When I started my personal weblog a year and a half ago, I had to make the decision as to whether I’d splash my name all over it, or whether I’d remain anonymous. The former seemed less trouble — no sneaking around in the dark, operating under a nom de blog that I’d hate in a year or two — but the latter had one advantage: if potential employers were to Google me, they wouldn’t find my website. Translation: they wouldn’t find where I’d written about my days-of-the-week knickers or that one time I stepped in elephant poop, or a hundred other things I might not want them knowing about me before I had the chance to wow them with my firm handshake and appropriately-chosen interview outfit.
Despite this, I chose to use my own name on my site anyway. What can I say? I’m lazy and I wasn’t coming up with very good pseudonyms.
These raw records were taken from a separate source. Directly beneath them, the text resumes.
All results below come from a machine-learned surrogate that estimates what the named method would give; none is a calculation or measurement. Some random noise has been added.

In the case of the Ag(111)/OsO2(101) (rutile structure) interface with Al at 12.3 atoms per nm² (remark: this method has passed no lab check, and failed one on pairs that react), the film-substrate work of separation (including relaxation, with the impurity remaining on the surface where it is more stable) from ML-estimated r2SCAN+rVV10 is 2.5 J/m2.
According to ML-estimated HSE06, the cumulative binding energy for a vacancy whose nearest neighbours include three Si in Ge (remark: all defects neutral) equals about 0.04 eV.
When NiAl(110) on TiO2-ended SrTiO3(001) (cubic perovskite structure) with 5.5 atoms/nm² of S trapped beneath the film (remark: not checked against measurements) is treated with ML-estimated r2SCAN, the interfacial work of separation (both surfaces relaxed, impurity retained by the one that binds it more strongly) is about 0.06 J/m².
The entry for Zr at an interstitial site paired with one vanadium atom in place of a host Si atom at nearest-neighbour distance in Si records the ML-estimated HSE06 pair dissociation energy (energy needed to split the neutral pair into isolated neutral defects) as 2.03 eV.
For the binding energy (energy released when two neutral defects form a neutral pair) for Sb occupying one Si site as a nearest neighbour of an interstitial Fe atom in Si (Fd-3m), the ML-estimated HSE06 value is 0.4 eV.
Modelling the interface between K(110) and PtSi(210) (MnP structure) containing an amount of Mg equivalent to 1.17 ML (remark: this method has passed no lab check, and failed one on pairs that react) with ML-estimated r2SCAN+rVV10, one finds that the separation energy per unit area (after relaxation, impurity kept on the side that minimizes the energy) is 1.1 J/m2.
ML-estimated r2SCAN | an extra Zn atom between lattice sites placed at the Ca-on-SiGe(110) interface (remark: an idealized interface) | interface segregation energy (lowest-energy interface site minus semiconductor bulk site) | about -1.87 eV
For the B interstitial and the W_i defect side by side in SiGe (F-43m) (remark: all defects neutral), the binding energy at the ML-estimated HSE06 level of theory is about 1.8 eV.
Question: For a single Zn atom replacing Si at the buried interface of CrGe-covered Si(111) (remark: an idealized interface), what is the segregation energy (minimum dopant energy over interface sites minus its energy within the semiconductor) in ML-estimated r2SCAN? Answer: -2.05 eV.
The binding energy (energy released when two neutral defects form a neutral pair) obtained with ML-estimated HSE06 for a vacancy left by a missing C atom adjacent to As occupying one C site in 4H-SiC is 1.7 eV.
For a single Hf interstitial added to the vacancy-dopant cluster Mg4V in Ge (Fd-3m), the attachment energy (one extra neutral interstitial joining a neutral cluster, positive if bound) at the ML-estimated HSE06 level of theory is about 2.1 eV.
The ML-estimated HSE06 pair binding strength (energy by which the neutral pair lies below its separate neutral constituents) for substitutional Te on the C site and a single Cr interstitial on neighbouring sites in SiC (P63mc) is 0.72 eV.
For a system consisting of a complex of Fe occupying one Ge site and the Nb_Ge substitutional defect at nearest-neighbour separation in SiGe, ordered as zinc blende (the real alloy is random), the ML-estimated HSE06 pair binding strength (energy by which the neutral pair lies below its separate neutral constituents) is 1.0 eV.
We consider the Ir(111)/B-ended aluminium diboride-type TiB2(0001) boundary decorated with 10.8 B atoms per square nanometre (remark: not checked against measurements), for which the ML-estimated r2SCAN work of separation is 3.4 J/m2.

Estimated by a model fitted to DFT

At the ML-estimated r2SCAN+rVV10 level, Pm-3m YZn(100) on Cmcm CaTi2O4(001) shows a work of interfacial separation of 2 J/m2.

Surrogate-model predictions

Compound & Theory & Remark & Result \\
\hline
Ta-terminated Ta$_{2}$N (10$\bar{1}$1) covered by Al (001) & ML-estimated r2SCAN+rVV10 & this method has passed no lab check, and failed one on pairs that react & reversible work per unit area to separate the interface into two free surfaces 3.94 J/m^2 \\
Y$_{2}$BiO$_{2}$ (103)/TiAlN$_{2}$ (001) [rock salt (100)] & ML-estimated r2SCAN+rVV10 & - & work per unit area to separate the interface into two free surfaces 1.5 J/m^2 \\
HoTl (110)/HfO$_{2}$ (010) [Pbca] & ML-estimated r2SCAN+rVV10 & this method failed a lab check: work of separation & work per unit area to separate the interface into two free surfaces 1.97 J/m^2 \\
Er (10$\bar{1}$0)/SrHg (110) & ML-estimated r2SCAN+rVV10 & - & work per unit area to separate the interface into two free surfaces 1.61 J/m^2 \\
PdAs$_{2}$ (111)/rhombohedral Al$_{2}$O$_{3}$ (0001) & ML-estimated r2SCAN+rVV10 & this method failed a lab check: work of separation & work per unit area to separate the interface into two free surfaces 0.89 J/m^2 \\
Mo$_{5}$Ge$_{3}$ (100)/hexagonal GaN (10$\bar{1}$0) & ML-estimated r2SCAN+rVV10 & this method failed a lab check: work of separation & work per unit area to separate the interface into two free surfaces 1.68 J/m^2 \\
Nb$_{2}$Se$_{3}$ (10$\bar{1}$)/SrMg (110) & ML-estimated r2SCAN+rVV10 & - & work per unit area to separate the interface into two free surfaces 1.28 J/m^2 \\
Pm-3m LaMg(100) on I4/mcm Pt3Ge(101) & ML-estimated r2SCAN+rVV10 & - & work per unit area to separate the interface into two free surfaces 3.72 J/m^2 \\
Ir (110)/Mo$_{5}$Si$_{3}$ (100) & ML-estimated r2SCAN+rVV10 & - & work per unit area to separate the interface into two free surfaces 5.47 J/m^2 \\
AgCl (100)/RuAl$_{2}$ (001) & ML-estimated r2SCAN+rVV10 & - & work per unit area to separate the interface into two free surfaces 1.19 J/m^2 \\
trigonal GeO$_{2}$ (01$\bar{1}$1)/FeP$_{2}$ (010) & ML-estimated r2SCAN+rVV10 & - & work per unit area to separate the interface into two free surfaces 1.52 J/m^2 \\
Mo$_{2}$GaC (0001)/CdTe (111)A & ML-estimated r2SCAN+rVV10 & this method failed a lab check: work of separation & work per unit area to separate the interface into two free surfaces 2.23 J/m^2 \\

Estimates for ideal, clean interfaces

[surrogate r2SCAN+rVV10] body-centered tetragonal In(001)/rhombohedral ScCl₃(0001) interface (remark: this method failed a lab check: work of separation): separation work = 0.22 J/m2
[surrogate r2SCAN+rVV10] Fe(110) on Zr-ended Zr2SnC(0001) (211 MAX structure) (remark: this method has passed no lab check, and failed one on pairs that react): ideal work of separation (W_sep) = 4.4 J/m2
[surrogate r2SCAN+rVV10] P21/c MoO2(100) on P63mc MoN(11-20): separation work = 3.02 J/m2
[surrogate r2SCAN+rVV10] tetragonal TiAl(110)/hexagonal NbSi₂(0001) interface: separation work = 3.58 J/m2
[surrogate r2SCAN+rVV10] Ni(001)/BaWO₄(101) (remark: this method failed a lab check: a work of adhesion's change between two substrates): ideal work of separation (W_sep) = 0.85 J/m2
[surrogate r2SCAN+rVV10] Zr(0001)/baddeleyite-structured HfO₂(111) (remark: this method failed a lab check: a work of adhesion's change between two substrates): ideal work of separation (W_sep) = 2.12 J/m2
[surrogate r2SCAN+rVV10] R-3m NaYS2(0001) on Fm-3m K2PtCl6(110): separation work = 0.39 J/m2
[surrogate r2SCAN+rVV10] hexagonal Ti₅Si₃(101̄1)/orthorhombic Ti₃B₄(001) interface: separation work = 3.66 J/m2
[surrogate r2SCAN+rVV10] rhombohedral Ni₃C(011̄2)/monoclinic Gd₃BiO₃(001) interface (remark: this method failed a lab check: work of separation): separation work = 1.97 J/m2
[surrogate r2SCAN+rVV10] Fd-3m MgAl2O4(110) on Pnma LaInO3(001): separation work = 2.53 J/m2
[surrogate r2SCAN+rVV10] hexagonal AuSn(0001)/rhombohedral BiI₃(0001) interface (remark: this method failed a lab check: work of separation): separation work = 0.37 J/m2
[surrogate r2SCAN+rVV10] P63/mcm Y5Ge3(0001) on R-3m Bi2Te2S(0001) (remark: this method failed a lab check: work of separation): separation work = 1.92 J/m2
[surrogate r2SCAN+rVV10] orthorhombic NaAlF₄(010)/rhombohedral LaAlO₃(011̄2) interface: separation work = 0.88 J/m2
[surrogate r2SCAN+rVV10] orthorhombic IrSi(011)/orthorhombic CrB(010) interface: separation work = 3.91 J/m2
[surrogate r2SCAN+rVV10] hexagonal BaAg₅(101̄0)/hexagonal Li₃P(0001) interface (remark: this method failed a lab check: work of separation): separation work = 0.9 J/m2
[surrogate r2SCAN+rVV10] cubic ZrC(100)/trigonal SiO₂(011̄1) interface (remark: this method failed a lab check: work of separation): separation work = 1.86 J/m2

Calculated results with some random noise added

## molybdenite (MoS2) (P63/mmc), nitrogen in place of one sulfur atom next to phosphorus substituting for sulfur
approximate HSE06 results
remark: N_S–P_S(-2) has its parts in two layers
binding energy when E_F lies at the conduction band's bottom: -0.13 eV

Fast forward to a month or two ago, when I started applying for a new full-time job. As well as including my telephone number and e-mail address on my cover letter, I started adding my blog’s URL as well. I figured it couldn’t hurt. After all, I was applying for writing jobs, and here was a whole portfolio of my writing just waiting on the web for potential employers to discover. If they weren’t interested in the polished, staid clips I sent them about elegant dinner parties and designer handbags, perhaps they’d prefer reading about the time I sprained my neck by flipping my hair forward. (No joke, I really did that. Hurt like a bitch.)
We’ve all heard the horror stories about how blogging and work just don’t mix. Right off the bat, I can list five people whose personal websites have got them dooced from good jobs — they’ve become human warnings for the rest of us. The cardinal rule — until now, at least — was keep your work and your blog as separate as possible. Don’t let your boss — or your potential boss — on the internet. Not if they’re going to discover your own little slice of it, that is.
But it seems the rules have changed. Late last year, two bloggers were hired (in the same month, no less) for extremely high-profile positions in mainstream media, merely because they’d built up a presence for themselves on the internet: Corynne Steindler, former editor of the media gossip blog Jossip was offered a position writing for the New York Post and ex-Gawker editor Jessica Coen was hired as Vanity Fair’s deputy online editor. If you’ve got a blog, it seems, you should shout it from the rooftops.
Says Jeff Jarvis, a blogger-turned-success-story, in a Fast Company article from last year: “When people go looking for thoughtful people to work with, like anything else, they’re going to Google it. If they come across you, and find that you have good things to say, you’re steps ahead of the next guy, who the person doesn’t know.”
You heard the man — if you’re looking for a career change, get thee to some WordPress software. My own blog, in the end, won me the job of my dreams last week. And while it was slightly awkward on my first day to be introduced to people who responded with “oh, we loved reading about that time you stepped in elephant poop!” — people who weren’t even in the department I was hired in, by the way, I mean we’re talking about the janitor — the fact remained that the internet did it again. It got me something I wanted. Turns out it’s good for more than just ordering a Russian bride after all. Who knew?